▸ **PROBLEM TO WORK ON**: According to the passage on job arrays, how long should individual tasks run?

▸ **PASSAGE SHOWN**:
This approach is much cleaner than the loop-based approach before and is recommended for most problems of this nature. However, it should be noted that each job creates a small overhead for scheduling, starting and completing the job. Therefore, individual tasks should run for more than a few minutes (not like the example), if needed you can combine the job array and loop approach to combine some of the tasks into a single job array task. Furthermore, you should always make sure not to run too many array tasks at the same time on the cluster, e.g. by limiting your array.

More details about job arrays are described here.

▸ **RECORDED INFORMATION**:
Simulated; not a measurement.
{"formula": "SrCa8Sb6", "space_group": "R-3", "property": "electronic permittivity and Born charges", "method": {"name": "HSE06 perturbation theory, with the ions held, on the structure from r²SCAN+rVV10", "program": "dft", "known_error": "In our tests of HSE06 on 19 crystals without moments, the electronic permittivity was typically 2% from the measured one, and at worst 35% too low."}, "notes": ["The indices and the reflectance, at normal incidence, hold well below the gap and above the vibrations, and the polarisability is by Clausius and Mossotti's relation. A single permittivity is a mean over directions, and the single index and the reflectance follow from the mean electronic permittivity. The principal indices are listed lowest first, and the birefringence is their spread.", "Tensors have x along a and y in the plane of a and b, and a Born tensor is that of the atom at its site's listed position, with a row for each direction of the field. An element's sites are numbered in the structure's order.", "The structure's stability wasn't tested in HSE06.", "The values leave out spin–orbit coupling.", "The remaining notes are on the crystal's structure and ground state.", "The gap in r²SCAN+rVV10 is typically 20 to 30% too narrow, by our tests."], "caution": "Some of these results are doubtful; see the notes after them.", "structure": {"cell": {"a": 8.846, "c": 22.796}, "sites": [["Sr", "3a", 0, 0, 0], ["Ca", "6c", 0, 0, 0.3331], ["Ca", "18f", 0.0011, 0.3322, 0.1151], ["Sb", "18f", 0.0009, 0.3378, 0.924]], "relaxed_in": "r²SCAN+rVV10", "starting_structure": "a calculated one from the Alexandria database"}, "values": {"electronic_permittivity": 7.4, "refractive_index": 2.72, "principal_refractive_indices": [2.68, 2.68, 2.798], "birefringence": 0.118, "reflectance_below_the_gap": 0.214, "electronic_polarisability_Å3_per_formula_unit": 83.7, "electronic_permittivity_tensor": [[7.18, 0, 0], [0, 7.18, 0], [0, 0, 7.83]], "born_charges_e": [{"site": "Sr", "mean": 2.18, "tensor": [[2.48, 0, 0], [0, 2.48, 0], [0, 0, 1.58]]}, {"site": "Ca1", "mean": 2.24, "tensor": [[2.5, 0, 0], [0, 2.5, 0], [0, 0, 1.71]]}, {"site": "Ca2", "mean": 1.9, "tensor": [[1.79, 0.01, 0.02], [0.01, 1.76, -0.01], [0, 0, 2.16]]}, {"site": "Sb", "mean": -3.01, "tensor": [[-3.03, 0.01, 0], [0.01, -3.02, -0.01], [0.01, -0.01, -2.99]]}]}, "ground_state": {"method": "r²SCAN+rVV10", "program": "dft", "energy_above_hull_meV_per_atom": 25, "magnetic_order": "none"}, "notes_on_the_results": {"notes": ["Where the gap without exact exchange is narrow or closed, as it is here, HSE06's electronic permittivity can be far off."]}, "run_times": {"this_property": ["HSE06 single point (15 atoms, 2×2×2 k-mesh): 25 s on 16 vCPUs (Intel Xeon).", "HSE06 DFPT permittivity and Born charges with their ground state (15 atoms, 2×2×2 k-mesh, further k-points of its own for the field's response): 5.3 min on 32 vCPUs (Intel Xeon).", "Together these used 3.0 vCPU-hours."]}}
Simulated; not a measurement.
{"formula": "Sr2Mg5Zn12", "space_group": "R-3m", "property": "optical response and colour of a metal", "method": {"name": "r²SCAN", "program": "dft", "known_error": "In our tests on 21 metals, its reflectance near 633 nm missed the measured one by 4 percentage points in the median, but by 19 to 28 in copper, TiN and AuAl₂, and in an earlier test by 38 in VN."}, "notes": ["The spectrum is that of independent particles, without local fields or spin–orbit coupling. The free electrons' damping isn't calculated, but taken as 0.1 eV. The transitions between bands are smeared by 0.1 eV, and their lifetimes, which would smooth peaks and dips, are left out.", "A reflectance is a flat surface's at normal incidence, and the colour is that of its mirror reflection in daylight. They and ε are means over polarisations. The film is free-standing and has that mean ε, and the sunlight is AM1.5G. The sphere is far smaller than the wavelength, and a value for a range is a mean over photon energy.", "The lowest plasmon is taken as the first energy at which ε₁ rises through zero with an ε₂ under 2, or under 5 if that zero is sharp. The strongest peak of energy loss can lie far higher. Over 8 eV ε₁ often grazes zero, so the plasmon can be many eV wide, and another zero could have counted. Its energy hasn't been tested against measurement."], "structure": {"cell": {"a": 9.384, "c": 13.978}, "sites": [["Sr", "6c", 0, 0, 0.3445], ["Mg", "6c", 0, 0, 0.0994], ["Mg", "9d", 0.5, 0, 0.5], ["Zn", "18f", 0.2864, 0, 0], ["Zn", "18h", 0.1601, 0.8399, 0.4888]], "relaxed_in": "r²SCAN", "starting_structure": "a calculated one from the Alexandria database"}, "values": {"unscreened_plasma_energy_of_free_electrons_eV": 4.02, "least_unscreened_plasma_energy_over_polarisations_eV": 3.63, "polarisation_of_plasmon_and_onset": "across c", "lowest_plasmon_eV": 11.41, "interband_onset_eV": null, "reflectance_percent": {"450 nm": 70, "550 nm": 72, "633 nm": 75, "650 nm": 76}, "permittivity_at_633_nm": {"ε1": -20, "ε2": 20}, "interband_ε2": {"0.5 eV": 158, "0.75 eV": 84, "1 eV": 57, "1.25 eV": 47, "1.5 eV": 39, "2 eV": 19, "3 eV": 11, "5 eV": 2.8}, "plasmonic_quality_−ε1/ε2_at_633_nm": 1.0, "colour_CIELAB": {"L*": 88, "a*": 1, "b*": 2, "C*": 2}, "sunlight_absorbed_by_an_opaque_piece_percent": 24, "daylight_through_a_10_nm_film_percent": 20, "width_of_hyperbolic_range_eV": 0.0, "absorption_of_a_small_sphere_in_water_um2_per_um3": {"400 to 700 nm": 12, "700 to 1350 nm": 2.6}, "mean_interband_ε2_from_800_to_2500_nm": 69}, "ground_state": {"method": "r²SCAN", "program": "dft", "energy_above_hull_meV_per_atom": 57, "magnetic_order": "none"}, "notes_on_the_results": {"notes": ["The free electrons' plasma energy is 4.02 eV (4.2 across c and 3.6 along c). The plasmon is given for light polarised across c, where the crystal conducts best. With the transitions between bands, the lowest plasmon lies at 11.41 eV, where that polarisation's ε₁ rises through zero and ε₂, with the free electrons' part, is 0.50.", "For light polarised across c, the ε₂ of the transitions between bands is already over 1 at 0.3 eV, the lowest energy that is looked at, so no onset is given. A clear window, in which it stays under 1 just above the plasmon, is looked for only where the plasmon lies under 5 eV.", "At 633 nm, depending on the polarisation, it reflects 73% across c and 79% along c, a contrast of 6 points.", "The absorption of a small sphere of it in water has no strong, clear peak between 0.5 and 5 eV, but rises to 163 μm² per μm³ by 5 eV. The sphere's plasmon needs ε₁ near −3.5 and a small ε₂."]}, "run_times": {"this_property": ["r²SCAN single point with independent-particle optics (19 atoms, 175 k-points, 221 bands, k·p interpolation between the k-points): 5.0 min on 4 vCPUs (Intel Xeon)."]}}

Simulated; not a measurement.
{"formula": "YCu2ScO2Se2", "space_group": "P4mm", "property": "second-order optical susceptibility", "method": {"name": "r²SCAN perturbation theory to third order, for the electrons at low frequency with the ions held", "program": "The DFT code, with our own scripts for the figures over directions", "known_error": "In our tests on CdTe, ZnGeP₂, GaAs and ZnO, whose gaps in r²SCAN are under 1.5 eV, the largest entries were 1.2, 1.2, 1.35 and 3.2 times those measured with infrared light (ZnO's by Zu et al., arXiv:2304.14532), and a smaller entry was far rougher."}, "notes": ["The response has local fields but no excitons, and keeps r²SCAN's own gap, which is about 1.4 eV on its k-mesh, though a mesh can miss the band edges.", "d is half of χ⁽²⁾, in Voigt's notation with x, y and z along a, b and c. Symmetry, and Kleinman's at low frequency, gives the entries that aren't listed, and all change sign in the inverted crystal.", "A powder's d is Kurtz and Perry's root mean square over orientations, which ignores phase matching. The largest d is a size, without its sign.", "Miller's ratio is the powder's d over the cube of the mean linear susceptibility.", "Copper's filled 3d levels lie too high in r²SCAN, which often makes the gap far too narrow, so the electrons' response may be several times too large.", "The remaining notes are on the crystal's structure and ground state.", "r²SCAN puts Cu's and Ag's filled d levels too high, so such a compound's gap is typically 0.6 to 1.1 eV too narrow, and can close."], "caution": "The crystal's structure or ground state is in some doubt; see the notes after the results.", "structure": {"cell": {"a": 3.777, "c": 8.738}, "sites": [["Y", "1a", 0, 0, 0], ["Cu", "2c", 0.5, 0, 0.3764], ["Sc", "1b", 0.5, 0.5, 0.7583], ["O", "2c", 0.5, 0, 0.8634], ["Se", "1a", 0, 0, 0.5595], ["Se", "1b", 0.5, 0.5, 0.1841]], "relaxed_in": "r²SCAN", "starting_structure": "a calculated one from the Open Quantum Materials Database"}, "values": {"powder_d_pm_per_V": 25.6, "largest_d_with_pump_and_harmonic_polarised_alike_pm_per_V": 30.2, "light_polarised_for_that_d": "at θ = 54° from z, at any φ", "d_pm_per_V": {"d31": -25.9, "d33": -1.84}, "refractive_indices_for_light_polarised": {"across c": 2.861, "along c": 2.671}, "miller_ratio_pm_per_V": 0.08}, "ground_state": {"method": "r²SCAN", "program": "dft", "energy_above_hull_meV_per_atom": 52, "magnetic_order": "none"}, "notes_on_the_results": {"notes": ["The remaining notes are on the crystal's structure and ground state.", "In a separate calculation of its elastic constants at 0 K, a strain lowered the structure's energy, so it came out mechanically unstable. These values are for it undistorted."]}, "run_times": {"this_property": ["r²SCAN DFPT Raman tensors and χ⁽²⁾ with their ground state (8 atoms, 108 k-points, 605-point k-mesh for the density and further k-points of its own for the field's response): 3.5 min on 16 vCPUs (AMD EPYC)."]}}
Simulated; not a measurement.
{"formula": "Mn5Co", "space_group": "Cmmm", "property": "orbital make-up of the electronic states", "method": {"name": "r²SCAN, with Löwdin's projections of the states", "program": "our DFT code", "known_error": "In our tests on 61 crystals, our DFT code and VASP agreed within 0.05 eV on a centre and 1 point on a share nine times in ten, but another choice of orbitals often changes a share by 10 to 60% of itself, and typically moves a centre by 0.1 eV, or by 0.3 for an early metal's d and 0.7 for a metal's p."}, "notes": ["Our DFT code projects the states on free atoms' orbitals, made orthogonal by Löwdin's method, and our own script averages over energy, so counts and shares are approximate.", "A shell's centre is the mean energy of the middle 80% of its filled states, over all its element's atoms, and its marks are the means around their 10% and 90% points. Its count includes its share of the bonds, so a formally empty shell has one too.", "Energies are from the Fermi level, and states are counted down to −12 eV. A shell may have gaps between its marks, so its centre is a mean and needn't be a level. Weight in a distant band can pull a mark far out, and the centre too.", "Densities of states are of both spins, and are converged to about 5%, except beside narrow peaks and in dips. Those at the Fermi level are averaged over about 0.1 eV, so beside a steep edge they take in its tail.", "The rest of the states lies in shells that aren't named, such as most elements' outer s, or in no orbital, as between the atoms. Most metals' empty p shells aren't projected on, so their neighbours' counts and shares take in part of that weight.", "The remaining notes are on the crystal's structure and ground state.", "r²SCAN puts the magnetic metals Cr, Fe and Co too low in energy beside many of their compounds, so one that has been made can seem unstable, most of all where that element is among its competing phases.", "r²SCAN can give a metal moments that are too large, or that the real one lacks, and can choose the wrong order.", "r²SCAN's large moments on Mn made several metals' volumes over 5% too large in our tests."], "structure": {"cell": {"a": 4.245, "b": 9.044, "c": 4.243}, "sites": [["Mn", "2a", 0, 0, 0], ["Mn", "4i", 0, 0.3375, 0], ["Mn", "4j", 0, 0.1667, 0.5], ["Co", "2c", 0.5, 0, 0.5]], "relaxed_in": "r²SCAN", "starting_structure": "a calculated one from the Alexandria database"}, "values": {"filled_shells": {"Mn 3d": {"electrons_per_atom": 5.6, "centre_eV": -3.37, "lower_mark_eV": -4.7, "upper_mark_eV": -1.3}, "Co 3d": {"electrons_per_atom": 7.8, "centre_eV": -2.3, "lower_mark_eV": -4.3, "upper_mark_eV": -1.3}}, "states_at_the_fermi_level_per_eV_per_atom": 0.66, "mean_states_per_eV_per_atom_in_ranges_from_the_fermi_level": {"−1.5 to 0 eV": 0.75, "−0.3 to 0 eV": 0.66, "0 to 0.3 eV": 0.75, "0 to 1.5 eV": 1.09}, "shares_at_the_fermi_level_percent": {"Mn 3d": 69, "Co 3d": 7, "the rest": 24}, "states_at_the_fermi_level_per_eV_per_atom_of_its_element": {"Mn 3d": 0.55, "Co 3d": 0.29}}, "ground_state": {"method": "r²SCAN", "program": "our DFT code", "energy_above_hull_meV_per_atom": 52, "magnetic_order": "antiferromagnetic"}, "notes_on_the_results": {"notes": ["Within 1.5 eV of the Fermi level the density of states, per eV and atom and averaged over about 0.1 eV, is highest (1.92) at −1.45 eV. It stays above half of that from −1.98 to −1.23 eV, which reaches beyond those 1.5 eV. Within 1.5 eV of the Fermi level it is lowest (0.42) at −0.90 eV.", "The remaining notes are on the crystal's structure and ground state.", "The crystal's relaxation began in space group P-62m with 6 atoms in the primitive cell, and didn't keep that symmetry."]}, "run_times": {"this_property": ["Our DFT code, r²SCAN single point with density of states (12 atoms, 324 k-points, 2,048-point k-mesh for the density of states, spin-polarised): 45 s on 16 vCPUs (AMD EPYC)."]}}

▸ **SOLUTION TO THIS PROBLEM**: More than a few minutes.